▶ [Activity]: In the text excerpt on intervals for \(\hat{y}^*\) and \(Y^*\), what does it mean when a symbol has an asterisk?

▶ [Text excerpt]:
Intervals for \(\hat{y}^*\) and \(Y^*\)

A note on notation

  • Capital letters are random variables (e.g. \(X\) and \(Y\)) while lower case letters are the values that those variables have taken.
  • If the \(x\) or the \(y\) has a subscript, it's referring to that coordinate of one of the observations. e.g. \(x_i\), \(x_n\).
  • If it has a hat, that means it's an estimate. e.g. \(\hat{y}_i\), \(\hat{\beta}_1\).
  • If it has an asterisk, that means it's a new specific value that's not in the data set. e.g. \(x^*\).

  • What does \(\hat{y}^*\) mean?
  • What does \(Y^*\) mean?

Considering a single data set

plot of chunk unnamed-chunk-1

Interval for \(\hat{y}^*\)

What value would we predict for a new \(x^*\)?

\[ \hat{y}^* = \hat{\beta}_0 + \hat{\beta}_1 * x^* \]

plot of chunk unnamed-chunk-2

Interval for \(\hat{y}^*\)

How much uncertainty do we have in that prediction?

\[ \hat{y}^* = \hat{\beta}_0 + \hat{\beta}_1 * x^* \]

Two sources of uncertainty:

  1. estimating \(\beta_0\)

▶ [Data block]:

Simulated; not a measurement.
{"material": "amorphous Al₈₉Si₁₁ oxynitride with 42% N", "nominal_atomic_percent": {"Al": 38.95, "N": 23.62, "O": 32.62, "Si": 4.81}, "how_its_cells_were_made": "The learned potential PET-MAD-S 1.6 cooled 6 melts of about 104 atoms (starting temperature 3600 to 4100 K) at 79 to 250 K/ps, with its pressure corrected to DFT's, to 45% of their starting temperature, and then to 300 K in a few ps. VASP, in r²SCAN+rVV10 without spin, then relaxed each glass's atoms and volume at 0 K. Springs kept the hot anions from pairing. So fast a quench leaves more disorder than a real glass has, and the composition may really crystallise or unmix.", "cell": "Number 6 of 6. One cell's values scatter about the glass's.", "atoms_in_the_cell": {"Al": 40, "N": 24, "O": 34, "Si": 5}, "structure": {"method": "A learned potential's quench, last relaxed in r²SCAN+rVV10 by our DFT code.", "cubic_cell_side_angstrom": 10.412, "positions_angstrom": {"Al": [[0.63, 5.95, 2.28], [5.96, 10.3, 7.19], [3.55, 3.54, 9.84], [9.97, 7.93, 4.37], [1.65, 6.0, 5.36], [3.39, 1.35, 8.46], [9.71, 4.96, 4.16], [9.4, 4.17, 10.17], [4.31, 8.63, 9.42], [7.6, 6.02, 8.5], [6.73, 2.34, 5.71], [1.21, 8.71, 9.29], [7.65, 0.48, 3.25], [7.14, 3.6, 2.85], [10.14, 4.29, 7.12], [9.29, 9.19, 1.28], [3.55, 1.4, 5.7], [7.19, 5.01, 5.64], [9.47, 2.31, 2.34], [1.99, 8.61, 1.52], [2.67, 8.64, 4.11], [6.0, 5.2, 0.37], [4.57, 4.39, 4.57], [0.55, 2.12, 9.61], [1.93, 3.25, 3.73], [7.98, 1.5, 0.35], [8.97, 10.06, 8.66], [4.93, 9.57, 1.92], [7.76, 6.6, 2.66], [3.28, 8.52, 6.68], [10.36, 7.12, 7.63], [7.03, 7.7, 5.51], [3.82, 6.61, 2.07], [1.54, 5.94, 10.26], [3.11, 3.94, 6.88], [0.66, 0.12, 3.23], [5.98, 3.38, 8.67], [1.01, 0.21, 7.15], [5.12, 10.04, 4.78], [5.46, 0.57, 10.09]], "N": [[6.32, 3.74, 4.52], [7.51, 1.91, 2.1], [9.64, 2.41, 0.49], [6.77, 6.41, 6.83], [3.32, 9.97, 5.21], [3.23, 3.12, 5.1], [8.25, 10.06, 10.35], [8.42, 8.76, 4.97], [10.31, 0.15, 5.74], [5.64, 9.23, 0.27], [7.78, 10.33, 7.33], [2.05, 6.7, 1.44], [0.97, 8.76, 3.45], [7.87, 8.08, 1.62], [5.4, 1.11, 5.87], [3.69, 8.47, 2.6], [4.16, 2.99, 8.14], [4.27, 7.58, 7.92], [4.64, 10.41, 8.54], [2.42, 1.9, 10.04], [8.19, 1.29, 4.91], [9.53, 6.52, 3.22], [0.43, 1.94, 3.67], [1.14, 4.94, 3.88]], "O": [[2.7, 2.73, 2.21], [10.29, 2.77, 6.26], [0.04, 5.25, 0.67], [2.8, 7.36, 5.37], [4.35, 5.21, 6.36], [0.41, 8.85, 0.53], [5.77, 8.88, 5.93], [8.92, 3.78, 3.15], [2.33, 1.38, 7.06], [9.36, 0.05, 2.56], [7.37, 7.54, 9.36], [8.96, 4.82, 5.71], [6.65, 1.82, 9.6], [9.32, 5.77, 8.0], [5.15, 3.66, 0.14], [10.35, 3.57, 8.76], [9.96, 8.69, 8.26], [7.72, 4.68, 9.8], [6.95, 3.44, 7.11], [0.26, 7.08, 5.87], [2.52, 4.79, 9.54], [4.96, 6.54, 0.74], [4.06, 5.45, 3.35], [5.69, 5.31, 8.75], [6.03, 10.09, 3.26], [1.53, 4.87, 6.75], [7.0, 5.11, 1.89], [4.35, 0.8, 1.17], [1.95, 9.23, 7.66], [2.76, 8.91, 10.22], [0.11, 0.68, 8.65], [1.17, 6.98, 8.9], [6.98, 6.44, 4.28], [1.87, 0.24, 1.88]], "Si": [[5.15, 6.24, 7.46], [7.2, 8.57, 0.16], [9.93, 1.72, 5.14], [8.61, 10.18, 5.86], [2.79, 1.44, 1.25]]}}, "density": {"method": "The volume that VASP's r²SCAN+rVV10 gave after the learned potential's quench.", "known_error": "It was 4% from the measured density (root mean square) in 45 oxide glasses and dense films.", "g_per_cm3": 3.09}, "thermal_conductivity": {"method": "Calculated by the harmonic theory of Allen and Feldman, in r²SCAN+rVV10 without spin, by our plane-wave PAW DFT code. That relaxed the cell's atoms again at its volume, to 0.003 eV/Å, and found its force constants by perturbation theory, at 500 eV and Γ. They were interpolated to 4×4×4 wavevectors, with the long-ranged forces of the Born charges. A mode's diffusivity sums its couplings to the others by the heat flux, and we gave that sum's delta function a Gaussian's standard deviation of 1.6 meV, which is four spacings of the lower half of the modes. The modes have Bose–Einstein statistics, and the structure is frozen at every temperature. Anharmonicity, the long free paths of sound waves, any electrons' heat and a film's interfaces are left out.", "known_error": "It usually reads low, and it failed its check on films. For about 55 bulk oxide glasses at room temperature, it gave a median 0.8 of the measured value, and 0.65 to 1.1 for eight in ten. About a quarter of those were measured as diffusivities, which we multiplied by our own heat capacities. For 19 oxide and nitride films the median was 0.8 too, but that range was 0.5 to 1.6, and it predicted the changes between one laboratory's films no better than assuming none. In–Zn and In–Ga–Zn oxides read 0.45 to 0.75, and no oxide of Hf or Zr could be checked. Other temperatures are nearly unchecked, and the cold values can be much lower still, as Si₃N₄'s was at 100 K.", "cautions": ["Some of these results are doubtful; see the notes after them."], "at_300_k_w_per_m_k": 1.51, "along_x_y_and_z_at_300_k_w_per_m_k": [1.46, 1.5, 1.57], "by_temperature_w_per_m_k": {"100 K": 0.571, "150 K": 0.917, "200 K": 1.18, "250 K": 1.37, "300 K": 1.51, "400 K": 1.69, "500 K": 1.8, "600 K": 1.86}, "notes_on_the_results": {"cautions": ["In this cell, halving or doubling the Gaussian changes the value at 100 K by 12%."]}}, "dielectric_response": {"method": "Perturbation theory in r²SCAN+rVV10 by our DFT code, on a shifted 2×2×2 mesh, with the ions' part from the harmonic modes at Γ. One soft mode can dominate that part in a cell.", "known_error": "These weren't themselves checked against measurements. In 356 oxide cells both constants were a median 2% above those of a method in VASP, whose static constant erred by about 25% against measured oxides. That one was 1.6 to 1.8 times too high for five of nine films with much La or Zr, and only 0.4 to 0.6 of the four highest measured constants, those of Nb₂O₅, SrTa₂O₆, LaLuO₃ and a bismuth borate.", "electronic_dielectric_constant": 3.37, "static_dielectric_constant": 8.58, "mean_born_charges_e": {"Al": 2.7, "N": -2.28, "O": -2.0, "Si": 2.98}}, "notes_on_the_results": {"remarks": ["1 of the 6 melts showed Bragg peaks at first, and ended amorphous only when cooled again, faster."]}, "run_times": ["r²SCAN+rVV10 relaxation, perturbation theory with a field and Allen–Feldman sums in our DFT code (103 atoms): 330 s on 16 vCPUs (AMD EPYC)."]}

▶ [Exercise solution]: It's a new specific value that's not in the data set.